From: Bob Schaeffer <bobschaeffer@earthlink.net>
Date: Thu Mar 22, 2007 9:46:13 AM US/Pacific
To: ARN Main List <arn-l@interversity.org>, arn2-strategy
<arn2-strategy@yahoogroups.com>
Subject: [arn2-strategy] Battling the NCLB Backlash
Reply-To: arn2-strategy@yahoogroups.com
The long-term voice of the "bi-partisan Washington punditry" weighs in
BATTLING THE "NO CHILD" BACKLASH
Washington Post -- March 22, 2007
David Broder Column
The last thing President Bush needs is another fight with his political
base. But that is what he has found as he presses Congress to renew the
No Child Left Behind Act, his signature education program passed by a
bipartisan majority in the first months of his first term.
Last week, 57 Republican legislators signed on as sponsors of
legislation that would -- in the view of the administration -- destroy
No Child Left Behind. The bill would allow any state that objected to
the law's standards and testing to excuse itself from those
requirements
and still receive federal school aid.
The sponsors, who include Rep. Roy Blunt of Missouri, the House GOP
whip, and Sen. Mel Martinez of Florida, the chairman of the Republican
National Committee, say the measure is needed to curb federal
interference in local schools.

- **Instructions**
#1 According to the email on the No Child Left Behind backlash, how many Republican legislators signed on last week as sponsors of the legislation?
#2 List every distinct email address that appears in the email on the No Child Left Behind backlash, giving each one only once.

- **Data shown**
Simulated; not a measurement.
{"formula": "Ce2VO2Se2", "space_group": "C2/m", "property": "Bader charges", "method": {"name": "r²SCAN, with Bader's analysis of the density", "program": "our DFT code", "known_error": "In our tests on over 100 crystals, our DFT code's and VASP's mean charges of an element differed by 0.01 e in the median, and by about 0.3 e at most, in perchlorates, where our DFT code's match a calculation with all the electrons."}, "notes": ["A Bader charge is not an oxidation state: in a salt it's usually smaller, and in an alloy it also counts how the atoms share the space.", "Our own script averages the atoms' charges, and gives any maximum of the density on a bond between two like atoms of a non-metal or metalloid to those atoms.", "The remaining notes are on the crystal's structure and ground state.", "r²SCAN leaves the 4f electron of trivalent Ce at the Fermi level, which can make an insulator a metal. A partly filled 4f shell has several states in r²SCAN, and a calculation can end in one that is up to 0.1 eV per atom above the lowest.", "Beside the open 4f shell of trivalent Ce, Eu or Yb, the gap in r²SCAN usually opens at the 4f levels, and was 4 to 8 times too narrow in our tests on five oxides.", "r²SCAN can choose the wrong magnetic order, or give one to a crystal that really has none."], "caution": "The crystal's structure or ground state is in some doubt; see the notes after the results.", "values": {"mean_charges_e": {"Ce": 1.96, "V": 1.36, "O": -1.34, "Se": -1.3}, "mean_basin_volumes_Å3": {"Ce": 19.4, "V": 11.3, "O": 12.5, "Se": 30.7}}, "structure": {"cell": {"a": 11.713, "b": 3.92, "c": 7.03, "beta": 122.33}, "sites": [["Ce", "4i", 0.1954, 0, 0.7421], ["V", "2a", 0, 0, 0], ["O", "4i", 0.1988, 0, 0.0822], ["Se", "4i", 0.4438, 0, 0.6942]], "relaxed_in": "r²SCAN", "starting_structure": "a calculated one from the Alexandria database"}, "ground_state": {"method": "r²SCAN", "program": "our DFT code", "energy_above_hull_meV_per_atom": 0, "magnetic_order": "ferromagnetic", "kind_of_order_is_decided_in_this_method": false}, "notes_on_the_results": {"notes": ["The remaining notes are on the crystal's structure and ground state.", "The magnetic order is undecided, since the lowest states are too close to rank with confidence.", "The gap depends on the order: in r²SCAN and on the same k-points, another state, with opposed spins and no net moment, has a gap that is 0.17 eV wider."]}, "run_times": {"this_property": ["Our DFT code, r²SCAN single point with Bader charges (7 atoms, 288 k-points, spin-polarised): 12 min on 4 vCPUs (Intel Xeon)."]}}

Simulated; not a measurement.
{"formula": "Cu2CdSnSe4", "space_group": "I-42m", "property": "relaxed structure and ground state", "method": {"name": "rev-vdW-DF2", "program": "VASP 6.6.1", "in_general": "The crystal is relaxed with density functional theory in VASP, a plane-wave PAW code, using rev-vdW-DF2, a nonlocal van der Waals functional, with spin. DFT starts from a learned potential's guess (PET-MAD or PET-OMat) where that lies near the starting structure, and from the starting structure too where the guess goes far. A few collinear magnetic orders are tried wherever a moment survives, and the relaxation keeps the starting symmetry unless such an order lowers it. All this is at 0 K, for perfectly ordered crystals, without zero-point energy, spin–orbit coupling or a Hubbard U. VASP gives the energies, forces and stresses, and our own optimiser moves the atoms and the cell, with the stress corrected for the finite cutoff."}, "structure": {"cell": {"a": 5.878, "c": 11.53}, "sites": [["Cu", "4d", 0, 0.5, 0.25], ["Cd", "2a", 0, 0, 0], ["Sn", "2b", 0, 0, 0.5], ["Se", "8i", 0.2458, 0.2458, 0.3586]], "relaxed_in": "rev-vdW-DF2", "starting_structure": "a measured one from the Crystallography Open Database", "before_relaxation": {"space_group": "I-42m", "cell": {"a": 5.834, "c": 11.404}, "sites": [["Cu", "4d", 0, 0.5, 0.25], ["Cd", "2a", 0, 0, 0], ["Sn", "2b", 0, 0, 0.5], ["Se", "8i", 0.2379, 0.2379, 0.3624]]}}, "values": {"volume_Å3_per_atom": 24.9, "density_g_per_cm3": 5.62, "formation_energy_eV_per_atom": -0.342, "band_gap_eV": 0.0, "magnetic_order": "none"}, "measured": ["Measured at an unlisted temperature: a = 5.834 Å and c = 11.404 Å (Olekseyuk et al., Journal of Alloys and Compounds 340, 141, 2002; COD 1531985). The relaxed volume is 2.6% larger. In the measured cell, the relaxed fractional coordinates put every atom within 0.08 Å of its measured place."], "notes_on_the_results": {"notes": ["Relaxed Cu₂CdSnSe₄: space group I-42m, 8 atoms in the primitive cell, 24.90 Å³ per atom, 5.62 g/cm³", "Neighbours: Cu has 4 Se at 2.43 Å [CuSe₄ tetrahedron, angles 105 to 118°]. Cd has 4 Se at 2.67 Å [CdSe₄ tetrahedron, angles 105 to 112°]. Sn has 4 Se at 2.61 Å [SnSe₄ tetrahedron, angles 103 to 113°]. Se has 2 Cu at 2.43 Å, 1 Sn at 2.61 Å and 1 Cd at 2.67 Å.", "Formation energy: −0.342 eV per atom, from fcc Cu (space group Fm-3m), hcp Cd (space group P6_3/mmc), grey Sn (space group Fd-3m) and trigonal Se (space group P3_121).", "Magnetism: no moments. No lower state came from starting with parallel spins.", "Band gap (rev-vdW-DF2): none, or under 0.05 eV, as the valence and conduction bands touch or nearly do. The density of states at the Fermi level, averaged over about 0.1 eV, is under 0.02 per eV per atom."]}, "run_times": {"this_calculation": ["VASP, rev-vdW-DF2 single point, 4 runs (8 atoms): from 37 s (3×3×3 k-mesh, spin-polarised, light settings) to 60 s (147 k-points, spin-polarised, light settings) on 16 vCPUs, summing to 3.3 min.", "The learned potential PET-OMat, finite-difference Hessian to precondition DFT's relaxation (8 atoms): 10 s on 4 vCPUs (AMD EPYC).", "VASP, rev-vdW-DF2 relaxation (8 atoms, 5×5×5 k-mesh, 3 steps): 1.9 min on 16 vCPUs (AMD EPYC).", "VASP, rev-vdW-DF2 single point with band energies (8 atoms, 245 k-points, bands at 256 k-points): 3.5 min on 16 vCPUs (AMD EPYC).", "Together these used 2.3 vCPU-hours."]}}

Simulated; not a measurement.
{"formula": "KIn5Cl6", "space_group": "C2/m", "property": "Bader charges", "method": {"name": "r²SCAN+rVV10, with Bader's analysis of the density", "program": "our DFT code", "known_error": "In our tests on over 100 crystals, our DFT code's and VASP's mean charges of an element differed by 0.01 e in the median, and by about 0.3 e at most, in perchlorates, where our DFT code's match a calculation with all the electrons."}, "notes": ["Sites are numbered by element in the order of the structure's list, and are given only where an element's atoms differ by 0.05 e or more.", "A Bader charge is not an oxidation state: in a salt it's usually smaller, and in an alloy it also counts how the atoms share the space.", "Our own script averages the atoms' charges, and gives any maximum of the density on a bond between two like atoms of a non-metal or metalloid to those atoms.", "The remaining notes are on the crystal's structure and ground state.", "The gap of a halide in r²SCAN+rVV10 is typically 25 to 35% too narrow, by our tests."], "caution": "The crystal's structure or ground state is in some doubt; see the notes after the results.", "values": {"mean_charges_e": {"K": 0.84, "In": 0.75, "Cl": -0.77}, "charges_of_unlike_sites_e": {"In1": 0.71, "In2": 0.74, "In3": 0.78}, "mean_basin_volumes_Å3": {"K": 20.0, "In": 29.2, "Cl": 31.6}}, "structure": {"cell": {"a": 7.9, "b": 11.594, "c": 7.892, "beta": 100.39}, "sites": [["K", "2a", 0, 0, 0], ["In", "2d", 0, 0.5, 0.5], ["In", "4g", 0, 0.3523, 0], ["In", "4h", 0, 0.1957, 0.5], ["Cl", "4i", 0.185, 0, 0.6735], ["Cl", "8j", 0.2104, 0.1808, 0.2076]], "relaxed_in": "r²SCAN+rVV10", "starting_structure": "a calculated one from the Alexandria database"}, "ground_state": {"method": "r²SCAN+rVV10", "program": "our DFT code", "energy_above_hull_meV_per_atom": 76, "magnetic_order": "none"}, "notes_on_the_results": {"notes": ["The remaining notes are on the crystal's structure and ground state.", "The crystal's relaxation moved far from the starting structure."]}, "run_times": {"this_property": ["Our DFT code, r²SCAN+rVV10 single point with Bader charges (12 atoms, 135 k-points): 12 s on 16 vCPUs (Intel Xeon)."]}}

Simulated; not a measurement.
{"formula": "InSn2SbSe5", "space_group": "Cmc2_1", "property": "band gap", "method": {"name": "HSE06, without phonons or spin–orbit coupling, but for the values that name the coupling", "program": "dft", "known_error": "In our tests on 150 semiconductors to which it gave 1 to 4 eV, HSE06 missed the measured gap by 0.3 eV on average, and was up to about 1 eV too narrow in ionic ones."}, "notes": ["HSE06's band edges were sought on its k-mesh, at points where the ground state's bands lie at or near their edges, and where its own levels pointed to a narrower gap. So a place that symmetry doesn't fix is usually taken from those bands, and is only rough.", "The change that spin–orbit coupling makes to the gap is from HSE06 made self-consistent with it.", "In our tests on 16 gaps under 4 eV, HSE06 with the coupling was 0.2 eV narrower than measured on average, and it can be 1 eV narrower in an ionic crystal.", "Coordinates of k are in the reciprocal axes of the conventional cell."], "values": {"band_gap_eV": 1.19, "gap_type": "indirect", "valence_top_at": "near k = (0.08, 0.92, 0.06)", "conduction_bottom_at": "Γ", "least_direct_gap_eV": 1.38, "least_direct_gap_at": "near k = (0, 0.5, 0.25)", "band_gap_with_spin_orbit_eV": 1.1, "least_direct_gap_with_spin_orbit_eV": 1.29}, "structure": {"cell": {"a": 4.057, "b": 18.187, "c": 13.382}, "sites": [["In", "4a", 0, 0.0471, 0], ["Sn", "4a", 0, 0.3632, 0.2362], ["Sn", "4a", 0, 0.3738, 0.8816], ["Sb", "4a", 0, 0.298, 0.5951], ["Se", "4a", 0, 0.0228, 0.3354], ["Se", "4a", 0, 0.1484, 0.5915], ["Se", "4a", 0, 0.1882, 0.948], ["Se", "4a", 0, 0.2075, 0.2506], ["Se", "4a", 0, 0.4678, 0.6184]], "relaxed_in": "r²SCAN+rVV10", "starting_structure": "a calculated one from the Alexandria database"}, "ground_state": {"method": "r²SCAN+rVV10", "program": "dft", "energy_above_hull_meV_per_atom": 39, "band_gap_eV": 0.94, "band_gap_with_spin_orbit_eV": 0.86, "magnetic_order": "none"}, "run_times": {"this_property": ["HSE06 single point with band energies (18 atoms, 40 k-points, bands at 9 k-points): 43 s on 32 vCPUs (AMD EPYC).", "HSE06 single point with band energies (18 atoms, 10 k-points, bands at 2 k-points): 33 s on 16 vCPUs (AMD EPYC).", "HSE06+SOC single point with band energies (18 atoms, 10 k-points, bands at 2 k-points): 2.1 min on 32 vCPUs (AMD EPYC).", "Together these used 98 vCPU-minutes."]}}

- **Answers for this exercise**
#1 57

#2
- bobschaeffer@earthlink.net
- arn-l@interversity.org
- arn2-strategy@yahoogroups.com